Journal:Informatica
Volume 9, Issue 1 (1998): Special Issue on Programming Theory, Information System Engineering, Software Engineering, and Artificial Intelligence, pp. 107–117
Abstract
This paper presents the declarative extension of the deductive database system LOLA to the object-oriented deductive database system O!-LOLA. The model used for O!-LOLA is “objects as theories”, extended by state evolution. O!-LOLA combines logic programming and OO programming in two different ways: First, methods are implemented as logic programs. These methods can be inherited, encapsulated and overloaded. Second, logic programs can be defined over classes, meta-classes, instances, attributes and values. Dynamic updates of attributes of objects and dynamic instantiations of classes are supported.
O!-LOLA is implemented as a preprocessor. O!-LOLA programs are transformed into LOLA rules and facts, which are evaluated set-oriented and bottom-up, using fixpoint semantics. Some object-oriented features concerning dynamic aspects are handled via built-in predicates in LOLA.
We describe the applied theory, the system and the preprocessor, including an example of how methods are translated and we discuss dynamic updates of objects in O!-LOLA.

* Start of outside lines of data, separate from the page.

Task: estimate the ML-r²SCAN result for ZrGa4 [P4/mbm].
Answer: formation energy -0.32 eV per atom

Q: What does ML-r2SCAN and r2SCAN+rVV10 give for Fr2WS4 [Pnma]?
A: The high-frequency dielectric constant is 4.00.

Task: estimate the ML-G0W0 with spin-orbit coupling result for AcInSeS [I-4m2].
Answer: estimated energy gap 1.05 eV

Task: estimate the ML-G0W0 with spin-orbit coupling result for Cs2NaAlF6 [Fm-3m].
Answer: estimated energy gap 11.17 eV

Estimates, from a fitted model

For each compound: ML-estimated hardness [GPa]; ML-estimated Debye temperature [K]; ML-estimated melting point [K]; ML-estimated highest phonon frequency [cm^-1]; ML-estimated modulus of compression [gigapascals]
Bi2Ru2S7 | 3.28, 258, 1197, 385, 65
Nb2.2Mn0.8 | 7.1, 351, 1934, 295, 198
Cs5W21Se23 | 2.61, 164, 1530, 290, 33.0
CeFe4Ir2 | 6.3, 251, 1585, 300, 158
Rb2Ca2C3O9 | 2.79, 366, 1209, 1447, 48.0
Ba2GeMoO6 | 10.3, 449, 1813, 750, 153
Nd6Ta5Fe3O26 | 8.3, 425, 2014, 831, 166
Gd2.52Cr0.48 | 1.07, 180, 1247, 154, 37.4
HfHoSb | 3.79, 217, 2275, 177, 87
CaCuS3Sm | 2.83, 302, 1503, 300, 64
NbCo2B4 | 17.7, 761, 2094, 855, 278
Li2Ba2ZrSe5 (C2/m) | 2.12, 231, 1565, 308, 41.8
TiMn0.9Fe0.1O3 | 6.4, 555, 1712, 687, 168
Mn2AlC (P63/mmc, no. 194) | 7.0, 595, 1634, 650, 136
YbP2 | 6.9, 320, 1635, 403, 82
Tb3Si3Ir2 | 8.2, 313, 2147, 361, 128
Cu2YTaO6 | 8.2, 408, 1908, 814, 122
Cu2GeN | 5.1, 325, 978, 546, 115
Nb11Ge8 | 8.9, 422, 2210, 324, 180
Y2Au11 | 2.68, 184, 1420, 187, 131
LiSe (I4/mcm, no. 140) | 1.17, 258, 888, 368, 27.6
HoFe11W | 7.0, 382, 1638, 351, 155
Sc4InTiAu8 | 3.87, 218, 1582, 247, 129
NiSbRh (P4/nmm, no. 129) | 2.65, 299, 1415, 250, 158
Estimates, from a fitted model

# ML-estimated Vickers hardness H_V [GPa]; ML-estimated mean atomic volume [Å³ per atom]; ML-estimated melting point [K]; ML-estimated thermal conductivity [W/m·K]
CsHoCuS₃, 2.19 24.8 1390 1.00
SO, 1.62 19.49 289 4.33
YSi2NiRu, 8.3 15.50 1931 23.9
Ca₄MgMn₂SiAs₆, 4.25 22.8 1462 1.66
Tm₀.₃₈₄Tb₀.₅₇₆Te, 1.84 28.8 2016 8.6
Nd₀.₆Ho₀.₄N, 12.1 15.83 2510 3.82
NiSnSr, 3.34 24.7 1258 8.8
Mn4Co2O, 6.3 12.02 1474 10.6
CsLaO₂, 3.66 21.2 1919 1.94
In2NiO4, 8.3 12.01 2030 7.1
Ba₂ErTaO₆, 8.4 14.96 2861 3.26
AgEuLaS₃, 1.80 24.1 1557 1.15
Ti₂.₉₈₈Sn₀.₉₉₆Fe₀.₀₁₆Ni₀.₀₀₄ (Pm3̄n), 6.6 17.89 1702 6.3
NbN0.97O0.03, 18.6 10.54 2744 55
NdNbTe₄, 2.06 29.4 1484 1.24
SiMo₂, 12.4 14.34 2438 19.6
| Formula | Symmetry | System | Theory | Remark | Result |
|---|---|---|---|---|---|
| monoclinic Ba₂GeS₄ | P2₁ | - | ML-r2SCANh | without LO-TO splitting | ω_max(Γ) 418 cm^-1 |
| InAs/In₀.₂₅Al₀.₇₅As₀.₈₁₂₅Sb₀.₁₈₇₅ heterojunction (substrate: InP(001)) | - | - | ML-HSE06 + SOC | this method failed a lab check | ΔEc (In₀.₂₅Al₀.₇₅As₀.₈₁₂₅Sb₀.₁₈₇₅ relative to InAs) 1.05 eV |
| orthorhombic Tb₈Co₂₈Ni₃B₉(001) surface | Cmcm | - | ML-r2SCAN meta-GGA | - | work function Φ 3.73 eV |
| cubic Al (aluminum) | Fm3̄m | dilute solid solution of rhodium | ML-r2SCAN meta-GGA | - | enthalpy of dissolution of the solute from its elemental form -2.19 eV |
| orthorhombic CaSi₂O₅(010) surface | Pbam | - | ML-r2SCAN meta-GGA | - | γ_surf 1.36 J/m² |
| monoclinic Ta₂Ga₃ | C2/m | Ga vacancy hopping, path: the easiest | ML-r2SCAN+rVV10 on a learned potential's paths | - | migration barrier Em 0.55 eV |
| crystalline Nb₃Re in contact with a-HfO₂ | - | - | ML-r2SCAN meta-GGA | a learned potential made the glass | ideal work of separation with unrelaxed surfaces 3.21 J/m² |
| monoclinic Zn₃WO₆ | C2/c | - | ML-r2SCAN meta-GGA | - | estimated energy band gap 2.78 eV |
Approximate values from a learned model for possibly hypothetical materials:

Task: estimate the ML-DFT-r2SCAN result for Mg₃WAl₄ (I4/mmm, tetragonal).
Answer: plasmonic quality −ε1/ε2 at 633 nm 0.05

Task: estimate the ML-r2SCAN+rVV10 result for HgTeCl₆ (C2/c, monoclinic).
Answer: estimated band gap with spin-orbit coupling 2.65 eV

Formula; Symmetry; Method; Remark; Result
W5CuCo3In7Ta6; P-31m; ML-DFT-r2SCAN; -; plasma frequency 2.43 eV
Ta2PbS4 (110) surface; Pmc2_1; ML-DFT-r2SCAN; -; work function 4.32 eV
amorphous Ge36Se57Te7; -; ML-r2SCAN+rVV10; a learned potential made the glass; density 4.40 g/cm³
W4Lu2O15; P3; ML-r2SCAN+U; -; shear modulus 24.6 GPa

Neural-network predictions for real and hypothetical materials (not first-principles results).

## BiZnNa in Pnma, no. 62
ML-r²SCAN+rVV10 results
intensity reflection coefficient at 650 nm: 47.1 %

## Pd₁₀Ga₅V₃Sc₆ in P6̄2c, no. 190
ML-r²SCAN results
elastic stiffness C33: 190 GPa

## Al₃Mg₂B₁₀ in P6/mmm, no. 191
ML-r²SCAN results
absorptance averaged over the solar spectrum in the opaque limit: 41.2 %

## TiF₂Ir in F4̄3m, no. 216
ML-r²SCAN results
imaginary dielectric function ε_2 (interband only) at 3 eV: 6.68

## CuPd₃ (001) in I4/mmm, no. 139
ML-r²SCAN results
mean tensile surface stress (τ_11 + τ_22)/2: 1.67 N/m

## Ni₃PdSr₄ in Pmm2, no. 25
ML-r²SCAN results
bandwidth of hyperbolic dispersion: 0.000 eV

## LiCeS₂ in P2₁/c, no. 14, T/K = 300
ML-r²SCAN results
lattice thermal conductivity κ_L for 100 nm grains: 1.36 W/(m K)

## Tl₆SeI₄ in P4/mnc, no. 128
ML-r²SCAN+rVV10 results
longitudinal speed of sound: 2.07 km/s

The benefits of our system in contrast to others are: a single integrated language, clear semantics and a set-oriented evaluation. O!-LOLA uses fixpoint semantics (not any procedural semantics like other systems) and still evaluates set-oriented (and not in a mixed manner like other systems). Thus, we can fully use all optimization techniques developed for deductive databases and gain a very efficient system.